# [EM] 10% as much as possible... :)

Warren Smith wds at math.temple.edu
Wed Dec 7 15:36:04 PST 2005

>Rob Brown:
How much do you want your vote to count (check one):

( ) As much as possible
( ) 90% of as much as possible
( ) 80% of as much as possible
( ) 70% of as much as possible
( ) 60% of as much as possible
( ) 50% of as much as possible
( ) 40% of as much as possible
( ) 30% of as much as possible
( ) 20% of as much as possible
( ) 10% of as much as possible

--amusing.

I might actually want this feature except that the benefit (i.e, amount
I want it) is small compared to the cost of changing voting machines to allow it.

But with range voting, the cost is zero since this ability is
You in your 10% scenario are attacking the idea of making voting machines
more complicated to gain a tiny benefit.  But in the range voting
case, "fixing" range voting actually is the worst of both worlds - more
complicated machines AND lose the benefit of greater voter expressivity.

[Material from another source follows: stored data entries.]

Pd 13.568 12.391 7.792
Pd 2.228 18.239 7.815
Pd -0.567 21.166 8.021
Se 5.679 5.858 8.292
Se -9.767 8.788 8.327
Se -4.093 8.786 8.334
Se 1.602 8.784 8.348
Se 7.273 8.772 8.309
Se -5.699 11.699 8.317
Se 5.679 11.693 8.342
Se -9.761 14.632 8.301
Se -5.72 17.541 8.328
Se -4.095 2.95 8.444
Se -5.693 5.871 8.377
Se -0.001 5.88 8.383
Se -11.362 11.705 8.352
Se -0.003 11.689 8.375
Se 11.308 11.712 8.427
Se -4.117 14.612 8.369
Se 1.594 14.601 8.436
Se 7.279 14.615 8.367
Se 5.705 17.532 8.421
Se 1.645 2.994 8.451
Se -4.163 20.429 8.498
Se 0.017 17.499 8.559
Se 0.023 0.122 8.668
Se 1.747 20.48 8.663
Cl -1.099 20.672 10.191

A slab (ClPd24Se48, net moment 1 μB), relaxed in HSE06:
73
Lattice="17.0428 11.6918 0 -17.0428 11.6918 0 0 0 17" pbc="T T F"
Se 2.825 4.31 6.816
Se -6.925 7.23 6.822
Se -1.248 7.229 6.823
Se 4.431 7.239 6.788
Se 10.127 7.241 6.815
Se -8.529 10.156 6.803
Se -2.844 10.162 6.807
Se 2.831 10.167 6.802
Se 8.52 10.167 6.807
Se -12.623 13.075 6.821
Se -6.924 13.08 6.789
Se -1.241 13.095 6.83
Se 4.432 13.095 6.829
Se -8.524 16.007 6.785
Se 8.52 16.003 6.842
Se -2.84 4.295 6.879
Se -14.238 10.149 6.902
Se 10.13 13.082 6.859
Se -2.834 16.025 6.867
Se 2.825 16.021 6.885
Se 4.42 18.923 6.884
Se -1.234 1.361 6.965
Se 14.205 10.142 7.043
Se -1.227 18.939 7.005
Pd 5.054 3.622 7.53
Pd 2.216 6.548 7.544
Pd 7.897 6.548 7.524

Here is another angle to look at the same thing - many advocates of ranked-ballot voting
want the voter to have the ability to "truncate" his ballot, i.e. to refuse
to express preferences among some of the candidates.  Again, this is a voluntary
downweighting of one's vote, and a rather peculiar kind too.
There are others who insist the voter rank all candidates, in fact that is the law in
most of Australia.

With range voting as defined on the CRV web page
http://math.temple.edu/~wds/crv
the voter has maximum freedom.
Voter can:
1* score all candidates.
2* use a subrange of the full range thus downweighting his vote if he (perhaps peculiarly)
wishes to be insignificant.  Arbitrary choice of downweighting factor.
3* score only some candidates, expressing ignorance about all the others,
with arbitrary choice of the subset to score.
4* score only some candidates, giving all the others zeros ("truncation" - only more expressive).
5* score only some candidates, giving all the others 37s.
These capabilities are not present in other common systems.  For example,
in all ranked ballot systems I know of,  it is simply impossible to do (3),
or to do (2) or (5).  The instructions from CRV recommend giving your favorite
the full 99 and your most-hated the full 0, so that voters who follow
that recommendation will never downweight.  But they can if they insist.